The Tennessee Highway Patrol tells News 5 that without fail they see a spike in DUI-related accidents on the first and last days of the year.
"People get out and party on New Year’s Eve. We just try to keep the crashes down," said THP Sergeant Ken Wright.
Wright tells us this year they are using information from the Tennessee Integrated Traffic Analysis database, also known as TITAN, to help decide on the best places for DUI checkpoints. "We’ve got stats on what roads have the most of the DUI's, and the travel routes from the bars that are mostly commonly used. And that’s where we focus our DUI concentrations," said Wright.
To date, there have been 975 traffic-related fatalities in Tennessee this year, just 33 short of 1,008 fatalities recorded in 2012. Wright tells us troopers will hold checkpoints in all 13 counties in their district to help keep this year's number from rising.
The Tennessee Highway Patrol is not alone in their pursuit. The Washington County, Virginia Sheriff's Department will have extra officers starting Monday. "It will actually start a couple of days before and run all the way through New Year's Day. That comes from grants funded by the state to put extra officers out," said Jason Shepherd of the Washington County, Virginia Sheriff’s Department.

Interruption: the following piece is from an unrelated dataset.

DFT results

Formula; Symmetry; Case; Method; Remark; Result
additional molybdenum atom in the amorphous Ta2O5 matrix; -; q = +3, ensemble mean over amorphous models, lowest-energy site in each; r²SCAN; "this method missed its lab check; a learned potential made the glass"; distance from Mo to its nearest atom 2.01 Å
cubic iridium; Fm-3m; Mo on Ir's site at the 1/2⟨110⟩ 60° dislocation, Burgers vector b = 1/2⟨110⟩, ξ = ⟨110⟩, glide on (111), linear defect density of 1 per 8.1 Å; PBEsol; -; "distance from Mo to its nearest atom (in the bulk) 2.68 Å; Löwdin charge of Mo (in the bulk) 0.15 e"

Shepherd tells us drivers can help them out by being extra cautious after the clock strikes midnight. "[From] 10 p.m. to 3 a.m., you've got 5 hours there, that's probably when your[accident] rates are higher. More people are out and about on roadways, traveling to get home from wherever they spent New Year’s," said Shepherd.
The Tennessee Highway Patrol will conduct a "No Refusal" campaign starting Monday night through Wednesday night. They will seek search warrants for blood samples in cases involving suspected impaired drivers.
Washington County, Tennessee is one of eight counties in the state that will be a part of the campaign.